▶ Problem details:
From the first line to the last, transcribe the material exactly.

▶ Available data:
= = = = =
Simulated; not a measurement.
{"formula": "Cs2HfF6", "space_group": "P-3m1", "property": "the optical frequencies, with the atoms that move in each", "method": {"name": "lattice dynamics at Γ, starting from the crystal as relaxed in SCAN", "program": "VASP 6.6.1", "run_in": "SCAN", "as_run": ["VASP calculated the vibrations at Γ from displacements in SCAN, for the relaxed crystal."], "in_general": "The harmonic frequencies at the zone centre of the primitive cell are calculated in the ground state's own method and magnetic order, for a metal or an insulator. They leave out the longitudinal shift, anharmonicity and the rest of the zone, so they can't show that a crystal is stable. Against 15 or more crystals' measurements, r²SCAN's and HSE06's highest frequency was typically 2 or 3% off, more if soft. Our DFT code gives the force constants, or VASP the forces on displaced atoms, from which our own scripts take them. The scripts impose the crystal's symmetry and the acoustic sum rule, and find the modes."}, "notes": ["VASP calculated the vibrations at Γ from displacements in SCAN, for the relaxed crystal."], "values": {"lowest_optical_vibration_at_Γ_in_cm⁻¹": 59, "highest_vibration_at_Γ_without_the_longitudinal_shift_in_cm⁻¹": 596}, "structure": {"cell": {"a": 6.341, "c": 4.956}, "sites": [["Cs", "2d", "1/3", "2/3", 0.3025], ["Hf", "1a", 0, 0, 0], ["F", "6i", 0.1517, 0.8483, 0.7773]], "relaxed_in": "SCAN", "starting_structure": "a measured one from the Crystallography Open Database"}, "notes_on_the_results": {"notes": ["Optical vibrations at Γ in cm⁻¹, each with the element that has the largest share of its kinetic energy: 59 (100% Cs), 68 (×2, 63% Cs), 68 (52% Cs), 76 (100% F), 80 (×2, 63% F), 82 (×2, 52% Cs), 137 (×2, 100% F), 156 (100% F), 161 (76% F), 199 (×2, 73% F), 235 (×2, 100% F), 245 (100% F), 478 (86% F), 485 (×2, 84% F), 490 (×2, 100% F), 596 (100% F). In a polar crystal these are the transverse frequencies.", "Each element's frequency in cm⁻¹, if one of its atoms moved in every primitive cell, all in step, with the other atoms held, as a root mean square over sites and directions: Cs 63, Hf 217 and F 312. The root mean square of all the frequencies at Γ, with the three acoustic ones as zero, is 267 cm⁻¹."]}, "run_times": {"this_calculation": ["VASP, SCAN forces in one displaced cell for Γ phonons, 8 runs (9 atoms, 80 k-points): 86 s to 2.2 min each on 16 vCPUs, summing to 14 min."]}}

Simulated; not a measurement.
{"formula": "SrRh6Sb3As", "space_group": "P-6m2", "property": "electric field gradients and quadrupole couplings", "method": {"name": "r²SCAN", "program": "dft", "known_error": "In our tests on 74 crystals, 83 quadrupole couplings of various elements lay typically 10% from the measured ones, and within 25% four times in five, though small ones can be far off."}, "notes": ["The gradients are for atoms at rest. Vzz is the tensor's principal value of largest size. A coupling is the size of eQVzz/h, for the isotope's tabulated quadrupole moment Q (Stone, IAEA, INDC(NDS)-0833, 2021). A site's number counts its element's sites in the structure's order.", "Spin–orbit coupling is left out, which can move the gradients at and beside Sb. In our tests it moved some heavy elements' by next to nothing, and Bi's in Bi₂Se₃ by over half."], "caution": "Some of these results are doubtful; see the notes after them.", "values": {"sites": {"Sr": {"Vzz_1e21_V_per_m2": -1.73, "asymmetry": 0.0, "isotope": "87Sr", "quadrupole_coupling_size_MHz": 12.7, "highest_NQR_line_MHz": 2.12}, "Rh1": {"Vzz_1e21_V_per_m2": -1.09, "asymmetry": 0.71}, "Rh2": {"Vzz_1e21_V_per_m2": 2.53, "asymmetry": 0.67}, "Sb": {"Vzz_1e21_V_per_m2": 11.1, "asymmetry": 0.83, "isotope": "121Sb", "quadrupole_coupling_size_MHz": 146, "highest_NQR_line_MHz": 39.8}, "As": {"Vzz_1e21_V_per_m2": -1.61, "asymmetry": 0.0, "Vzz_axis": "along c", "isotope": "75As", "quadrupole_coupling_size_MHz": 12.1, "highest_NQR_line_MHz": 6.04}}}, "structure": {"cell": {"a": 7.515, "c": 3.987}, "sites": [["Sr", "1a", 0, 0, 0], ["Rh", "3j", 0.5286, 0.4714, 0], ["Rh", "3k", 0.2083, 0.7917, 0.5], ["Sb", "3k", 0.809, 0.191, 0.5], ["As", "1c", "1/3", "2/3", 0]], "relaxed_in": "r²SCAN", "starting_structure": "a calculated one from the Open Quantum Materials Database"}, "ground_state": {"method": "r²SCAN", "program": "dft", "energy_above_hull_meV_per_atom": 26, "magnetic_order": "none"}, "notes_on_the_results": {"notes": ["By Löwdin's projections, As's p orbital along the axis of Vzz holds 1.15 electrons, and the two across it 1.13 each on average. These counts move charge from anions to cations, so they compare only between sites with like neighbours, and to about 0.03 electron. In our tests an imbalance of under 0.2 electron followed the gradient poorly.", "At Sr, Rh1, Rh2 and Sb, a coarser mesh of k-points may change the gradient by up to a quarter, or by 0.04 × 10²¹ V/m² where it is small.", "Where the asymmetry is near 1, Vzz's sign and axis say little."]}, "run_times": {"this_property": ["r²SCAN single point with electric field gradients (11 atoms, 1,296 k-points): 20 s on 16 vCPUs (AMD EPYC).", "r²SCAN single point with electric field gradients (11 atoms, 637 k-points): 35 s on 4 vCPUs (AMD EPYC).", "r²SCAN single point (11 atoms, 637 k-points): 47 s on 4 vCPUs (AMD EPYC).", "Together these used 11 vCPU-minutes."]}}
= = = = =
▶ Final answer:
Simulated; not a measurement.
{"formula": "Cs2HfF6", "space_group": "P-3m1", "property": "the optical frequencies, with the atoms that move in each", "method": {"name": "lattice dynamics at Γ, starting from the crystal as relaxed in SCAN", "program": "VASP 6.6.1", "run_in": "SCAN", "as_run": ["VASP calculated the vibrations at Γ from displacements in SCAN, for the relaxed crystal."], "in_general": "The harmonic frequencies at the zone centre of the primitive cell are calculated in the ground state's own method and magnetic order, for a metal or an insulator. They leave out the longitudinal shift, anharmonicity and the rest of the zone, so they can't show that a crystal is stable. Against 15 or more crystals' measurements, r²SCAN's and HSE06's highest frequency was typically 2 or 3% off, more if soft. Our DFT code gives the force constants, or VASP the forces on displaced atoms, from which our own scripts take them. The scripts impose the crystal's symmetry and the acoustic sum rule, and find the modes."}, "notes": ["VASP calculated the vibrations at Γ from displacements in SCAN, for the relaxed crystal."], "values": {"lowest_optical_vibration_at_Γ_in_cm⁻¹": 59, "highest_vibration_at_Γ_without_the_longitudinal_shift_in_cm⁻¹": 596}, "structure": {"cell": {"a": 6.341, "c": 4.956}, "sites": [["Cs", "2d", "1/3", "2/3", 0.3025], ["Hf", "1a", 0, 0, 0], ["F", "6i", 0.1517, 0.8483, 0.7773]], "relaxed_in": "SCAN", "starting_structure": "a measured one from the Crystallography Open Database"}, "notes_on_the_results": {"notes": ["Optical vibrations at Γ in cm⁻¹, each with the element that has the largest share of its kinetic energy: 59 (100% Cs), 68 (×2, 63% Cs), 68 (52% Cs), 76 (100% F), 80 (×2, 63% F), 82 (×2, 52% Cs), 137 (×2, 100% F), 156 (100% F), 161 (76% F), 199 (×2, 73% F), 235 (×2, 100% F), 245 (100% F), 478 (86% F), 485 (×2, 84% F), 490 (×2, 100% F), 596 (100% F). In a polar crystal these are the transverse frequencies.", "Each element's frequency in cm⁻¹, if one of its atoms moved in every primitive cell, all in step, with the other atoms held, as a root mean square over sites and directions: Cs 63, Hf 217 and F 312. The root mean square of all the frequencies at Γ, with the three acoustic ones as zero, is 267 cm⁻¹."]}, "run_times": {"this_calculation": ["VASP, SCAN forces in one displaced cell for Γ phonons, 8 runs (9 atoms, 80 k-points): 86 s to 2.2 min each on 16 vCPUs, summing to 14 min."]}}

Simulated; not a measurement.
{"formula": "SrRh6Sb3As", "space_group": "P-6m2", "property": "electric field gradients and quadrupole couplings", "method": {"name": "r²SCAN", "program": "dft", "known_error": "In our tests on 74 crystals, 83 quadrupole couplings of various elements lay typically 10% from the measured ones, and within 25% four times in five, though small ones can be far off."}, "notes": ["The gradients are for atoms at rest. Vzz is the tensor's principal value of largest size. A coupling is the size of eQVzz/h, for the isotope's tabulated quadrupole moment Q (Stone, IAEA, INDC(NDS)-0833, 2021). A site's number counts its element's sites in the structure's order.", "Spin–orbit coupling is left out, which can move the gradients at and beside Sb. In our tests it moved some heavy elements' by next to nothing, and Bi's in Bi₂Se₃ by over half."], "caution": "Some of these results are doubtful; see the notes after them.", "values": {"sites": {"Sr": {"Vzz_1e21_V_per_m2": -1.73, "asymmetry": 0.0, "isotope": "87Sr", "quadrupole_coupling_size_MHz": 12.7, "highest_NQR_line_MHz": 2.12}, "Rh1": {"Vzz_1e21_V_per_m2": -1.09, "asymmetry": 0.71}, "Rh2": {"Vzz_1e21_V_per_m2": 2.53, "asymmetry": 0.67}, "Sb": {"Vzz_1e21_V_per_m2": 11.1, "asymmetry": 0.83, "isotope": "121Sb", "quadrupole_coupling_size_MHz": 146, "highest_NQR_line_MHz": 39.8}, "As": {"Vzz_1e21_V_per_m2": -1.61, "asymmetry": 0.0, "Vzz_axis": "along c", "isotope": "75As", "quadrupole_coupling_size_MHz": 12.1, "highest_NQR_line_MHz": 6.04}}}, "structure": {"cell": {"a": 7.515, "c": 3.987}, "sites": [["Sr", "1a", 0, 0, 0], ["Rh", "3j", 0.5286, 0.4714, 0], ["Rh", "3k", 0.2083, 0.7917, 0.5], ["Sb", "3k", 0.809, 0.191, 0.5], ["As", "1c", "1/3", "2/3", 0]], "relaxed_in": "r²SCAN", "starting_structure": "a calculated one from the Open Quantum Materials Database"}, "ground_state": {"method": "r²SCAN", "program": "dft", "energy_above_hull_meV_per_atom": 26, "magnetic_order": "none"}, "notes_on_the_results": {"notes": ["By Löwdin's projections, As's p orbital along the axis of Vzz holds 1.15 electrons, and the two across it 1.13 each on average. These counts move charge from anions to cations, so they compare only between sites with like neighbours, and to about 0.03 electron. In our tests an imbalance of under 0.2 electron followed the gradient poorly.", "At Sr, Rh1, Rh2 and Sb, a coarser mesh of k-points may change the gradient by up to a quarter, or by 0.04 × 10²¹ V/m² where it is small.", "Where the asymmetry is near 1, Vzz's sign and axis say little."]}, "run_times": {"this_property": ["r²SCAN single point with electric field gradients (11 atoms, 1,296 k-points): 20 s on 16 vCPUs (AMD EPYC).", "r²SCAN single point with electric field gradients (11 atoms, 637 k-points): 35 s on 4 vCPUs (AMD EPYC).", "r²SCAN single point (11 atoms, 637 k-points): 47 s on 4 vCPUs (AMD EPYC).", "Together these used 11 vCPU-minutes."]}}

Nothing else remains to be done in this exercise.